New recycling program causes headaches at Princeton landfill

Today 75 per cent of material delivered to the local dump is now recycled

Princeton landfill operators regard an enhanced recycling program introduced by the province as a positive step.

However the transition to the new regulations is proving to be troublesome.

“It’s very confusing to people,” said Mario Martins, landfill manager, adding the new rules are costing money.

“I’ve now hired somebody to monitor [it].”

The province designated 116 depots, including the Princeton landfill, to accept an expanded list of plastics for recycling.

That came into effect here last Monday, yet the way the new plastics must be sorted is a challenge.
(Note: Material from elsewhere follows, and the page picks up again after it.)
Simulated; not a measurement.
{"formula": "SrMnN3", "space_group": "Cmcm", "property": "orbital make-up of the electronic states", "method": {"name": "r²SCAN, with Löwdin's projections of the states", "program": "our DFT code", "known_error": "In our tests on 61 crystals, our DFT code and VASP agreed within 0.05 eV on a centre and 1 point on a share nine times in ten, but another choice of orbitals often changes a share by 10 to 60% of itself, and typically moves a centre by 0.1 eV, or by 0.3 for an early metal's d and 0.7 for a metal's p."}, "notes": ["Our DFT code projects the states on free atoms' orbitals, made orthogonal by Löwdin's method, and our own script averages over energy, so counts and shares are approximate.", "A shell's centre is the mean energy of the middle 80% of its filled states, over all its element's atoms, and its marks are the means around their 10% and 90% points. Its count includes its share of the bonds, so a formally empty shell has one too.", "What a shell has below the lowest energy that is counted, as in the 2s bands of N, O and F, is left out, so its count can be short.", "Energies are from the Fermi level, and states are counted down to −12 eV. A shell may have gaps between its marks, so its centre is a mean and needn't be a level. Weight in a distant band can pull a mark far out, and the centre too.", "Densities of states are of both spins, and are converged to about 5%, except beside narrow peaks and in dips. Those at the Fermi level are averaged over about 0.1 eV, so beside a steep edge they take in its tail.", "The rest of the states lies in shells that aren't named, such as most elements' outer s, or in no orbital, as between the atoms. Most metals' empty p shells aren't projected on, so their neighbours' counts and shares take in part of that weight.", "The empty d shell of Sr is projected on for the shares, and not for the counts.", "The d shell of Sr is wide enough to take in part of the neighbours' states, so its weight at the Fermi level can be too high.", "The remaining notes are on the crystal's structure and ground state.", "r²SCAN can give a metal moments that are too large, or that the real one lacks, and can choose the wrong order."], "caution": "The crystal's structure or ground state is in some doubt; see the notes after the results.", "values": {"filled_shells": {"Mn 3d": {"electrons_per_atom": 5.4, "centre_eV": -3.09, "lower_mark_eV": -6.6, "upper_mark_eV": -0.6}, "N 2p": {"electrons_per_atom": 3.8, "centre_eV": -5.33, "lower_mark_eV": -7.9, "upper_mark_eV": -1.4}}, "states_at_the_fermi_level_per_eV_per_atom": 0.26, "mean_states_per_eV_per_atom_in_ranges_from_the_fermi_level": {"−1.5 to 0 eV": 0.42, "−0.3 to 0 eV": 0.3, "0 to 0.3 eV": 0.31, "0 to 1.5 eV": 0.27}, "shares_at_the_fermi_level_percent": {"Mn 3d": 46, "N 2p": 43, "Sr 4d": 5, "the rest": 6}, "states_at_the_fermi_level_per_eV_per_atom_of_its_element": {"Sr 4d": 0.071, "Mn 3d": 0.6, "N 2p": 0.19}}, "structure": {"cell": {"a": 4.094, "b": 11.976, "c": 5.558}, "sites": [["Sr", "4c", 0, 0.3741, 0.25], ["Mn", "4c", 0, 0.0901, 0.25], ["N", "4a", 0, 0, 0], ["N", "8g", 0.1536, 0.6857, 0.25]], "relaxed_in": "r²SCAN", "starting_structure": "a calculated one from the Alexandria database"}, "ground_state": {"method": "r²SCAN", "program": "our DFT code", "energy_above_hull_meV_per_atom": 65, "magnetic_order": "antiferromagnetic"}, "notes_on_the_results": {"notes": ["Within 1.5 eV of the Fermi level the density of states, per eV and atom and averaged over about 0.1 eV, is highest (0.63) at −0.35 eV. It stays above half of that from −0.53 to −0.18 eV. Within 1.5 eV of the Fermi level it is lowest (0.022) at +0.75 eV.", "The remaining notes are on the crystal's structure and ground state.", "Without a U, r²SCAN may turn an insulating nitride with moments into a metal: in our tests HSE06 opened a gap of over 0.3 eV in 12 of 40 such metals."]}, "run_times": {"this_property": ["Our DFT code, r²SCAN single point with density of states, 2 runs (10 atoms, 567 k-points, 3,468-point k-mesh for the density of states, spin-polarised): 1.8 to 1.9 min each on 16 vCPUs (AMD EPYC).", "Of these, the runs added for the analysis of the shells (methods run: r²SCAN) used 30 vCPU-minutes.", "Of these, the runs added for the analysis of the Fermi level (methods run: r²SCAN) used 29 vCPU-minutes.", "A calculation may also rest on runs that weren't added for it."]}}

The new program means the designated landfills now accept the following,

• Zipper lock pouches for frozen foods like prawns, berries and prepared food

• Zipper lock bags for fresh foods like grapes, berries and deli meat

• Stand-up pouches for baby food and hand soap refills

• Stand-up and zipper lock pouches for items like dried fruits, granola, sugar, oatmeal, quinoa, dish detergent pods and grated cheese

• Bags for potato chips, candy, dried pasta, coffee and cereal

• Cellophane for flowers and gift baskets

• Wrappers for cheese slices, snack bars and instant noodles

• Flexible Packaging with Plastic Seal

• Packaging for fresh pasta, pre-packaged deli meats and pre-packaged cheese

• Net bags for avocados, onions, oranges, lemons and limes

• Woven plastic bags for rice

However, those items must be sorted into different containers, and so far the signage provided by Recycle BC has not been effective.

Landfill customers can either sort their plastics at home, or separate them at the landfill, said Martins.

“They can do it on site here. We have all the necessary arrangements for them to do it and they can feel free to ask us for pamphlets.”

The new employee at the landfill “spends most of her day at that [recycling] bag,” he said.

Martins said he supports the initiative, noting that waste diversion numbers at the Princeton dump are now staggering.

“Of course the more we recycle the less we are putting into our landfill. I have seen a difference here and of course I came in right at the beginning of the big changes.”

In 2014, said Mario, between 20 and 25 per cent of material delivered to the landfill was recycled.

“Now we are recycling 75 per cent.”

Martins said the public will eventually adjust to the new opportunities and expectations.

“People just have to be patience with us,” he said.